Zack saw that and more.
Building for a public that’s skeptical and distracted. And invested.
Today’s tech — blockchain — could now let people on the internet form a community and co-own something meaningful. Could it also help rebuild trust in media? How about enabling more coverage of crypto, which mainstream media was reluctant to do because of hype, good and bad actors and not enough expertise to know the difference? He started Trustless Media and within that a news channel with original reporting called Coinage.
Zack’s progress in revenue sharing got me excited about the impact of his business model on the future of media. When Zack took the mic at M13’s new media event, I asked the audience to raise their hands if they thought crypto = grift.
Our audience was too polite to raise their hands but the tittering in the room said enough.
Which made Zack’s story worth telling.
How we know the business model is working.
It’s still early days but this year has been a big one for Coinage. It paid its NFT holders the first distribution, proving the revenue model. It also reached 100K subscribers, earning it YouTube’s Silver Play Button.
Zack is building one of the few media models that’s not only editorially bold but also structurally innovative.
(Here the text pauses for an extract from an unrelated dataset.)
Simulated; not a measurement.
{"formula": "RuAsSe", "space_group": "P2_1", "property": "point defect", "of": {"defect": "P on Se's site", "site": ["Se", "2a", 0.1603, 0.3748, 0.5672]}, "method": {"name": "HSE06 supercell at one k-point, with the atoms held where r²SCAN left them after a search in PBEsol, and corrected for its size", "program": "VASP 6.6.1, with our DFT code for the band gap and the permittivities, and pydefect 0.10.1 for the correction"}, "notes": ["Charges from +1 to −1 were calculated, in a supercell of 72 atoms whose images lie 11.5 Å apart. There, at one mean-value k-point, away from Γ, VASP relaxed nine defect structures with PBEsol, and then, with r²SCAN, the best at each charge that the defect held. A relaxation stops, often at its first step in the second functional, once it is predicted to gain under 4 meV more in the first or 8 meV in the second, and that gain is counted. One that runs out of steps may have up to 50 meV left. The size correction (after Kumagai and Oba) uses a static permittivity of 23 to 26 by axis. Of two sites it is on the one that is lowest at a charge of −1, by 0.27 eV in PBEsol. Its other charges were started only there, and on another site its levels may differ.", "Only the nearest neighbours are listed, so longer bonds may be left out."], "caution": "Some of these results are doubtful; see the notes after them.", "structure": {"cell": {"a": 6.12, "b": 6.09, "c": 6.201, "beta": 112.98}, "sites": [["Ru", "2a", 0.2243, 0, 0.4571], ["Ru", "2a", 0.2247, 0.4985, 0.9591], ["As", "2a", 0.1553, 0.1397, 0.0737], ["As", "2a", 0.3501, 0.6332, 0.3758], ["Se", "2a", 0.1603, 0.3748, 0.5672], ["Se", "2a", 0.3461, 0.8808, 0.8799]], "relaxed_in": "r²SCAN", "starting_structure": "a calculated one from the Open Quantum Materials Database"}, "values": {"host_band_gap_eV": 1.69, "stable_charges": [0, -1], "transition_levels": [{"charges": "0/-1", "above_valence_band_eV": null, "below_conduction_band_eV": null}]}, "ground_state": {"method": "r²SCAN", "program": "our DFT code", "energy_above_hull_meV_per_atom": 33, "magnetic_order": "none"}, "notes_on_the_results": {"notes": ["VASP then ran HSE06 on two of the defect's structures and on the perfect cell, with the atoms held. Those are the states that were stable in r²SCAN or might become so, and the hybrid hasn't tested any other charge. The valence-band top is the perfect cell's highest level, moved by r²SCAN's step from its k-point to the true top, and the gap of 1.7 eV is HSE06's by our DFT code.", "A carrier is widely spread in the hybrid. In so small a cell its exchange with itself and the size correction then make its level too deep, so that isn't settled. In our tests such acceptors came out 0.15 to 0.35 eV deeper than measured.", "As the Fermi level rises through the gap, the defect's charge goes from 0 to −1. (0/−1) isn't settled, and came out 0.12 eV above the valence-band top and 1.57 eV below the conduction-band bottom. No positive state was found to be stable in the gap.", "Counting from the valence-band top, the study from r²SCAN's energies, in the same gap, has (0/−1) shallow, about 0.021 eV from the valence-band top by a hydrogen-like model.", "At a charge of −1, it has 3 Ru at 2.36 to 2.38 Å and 1 As at 2.41 Å, where Se had 3 Ru at 2.42 to 2.46 Å and 1 As at 2.51 Å. At a charge of 0, with one unpaired electron and 52% of the atoms' spin on five Ru, it has 3 Ru at 2.37 Å and 1 As at 2.41 Å, where Se had 3 Ru at 2.42 to 2.46 Å and 1 As at 2.51 Å.", "At a charge of 0 a carrier has a wide orbital, which in so small a cell gains up to 0.10 eV too much by exchange with itself, so it may be bound that much less.", "The remaining notes are on the crystal's structure and ground state.", "The crystal lies 33 meV per atom above another structure of this formula, one from our own calculations in space group P2_1/c.", "At its size, the gap in r²SCAN is typically 20 to 40% too narrow, by our tests, and can be under half the real one."], "on_the_method": {"known_error": "Only two deep acceptors' levels were checked, which were 0.06 and 0.13 eV deeper than measured."}}, "run_times": {"this_property": ["Our DFT code, r²SCAN single point (12 atoms, 48 k-points): 19 s on 4 vCPUs (Intel Xeon).", "Our DFT code, HSE06 single point with band energies (12 atoms, 72 k-points, bands at 6 k-points): 4.7 min on 16 vCPUs (Intel Xeon).", "Our DFT code, r²SCAN single point with band energies (12 atoms, 96 k-points, bands at 4 k-points): 29 s on 4 vCPUs (Intel Xeon).", "Our DFT code, r²SCAN DFPT Γ-point phonons, permittivity and Born charges with their ground state (12 atoms, 5×5×5 k-mesh, further k-points of its own for the field's response): 3.1 min on 16 vCPUs (Intel Xeon).", "pydefect, finite-size charge corrections, 9 runs: 2 to 3 s each on 4 vCPUs, summing to 22 s.", "Its runs, timed or not, include those on the perfect crystal, and the semilocal search for the defect's structures."]}}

By using blockchain as its underlying technology, Coinage turns its audience into active participants while building a transparent and participatory media model.
Here’s Zack in his own words.
On restoring trust in tech with tech.
“What we worked hard on is to build legal frameworks to do something crypto projects couldn't do before, which is build community. This tech could help restore journalism in a way that allows creators not just to make money but trust to be restored online too.”
Media and community are increasingly used in the same sentence — with sincerity. Zack is leaning on transparency and structure to earn – and sustain – trust.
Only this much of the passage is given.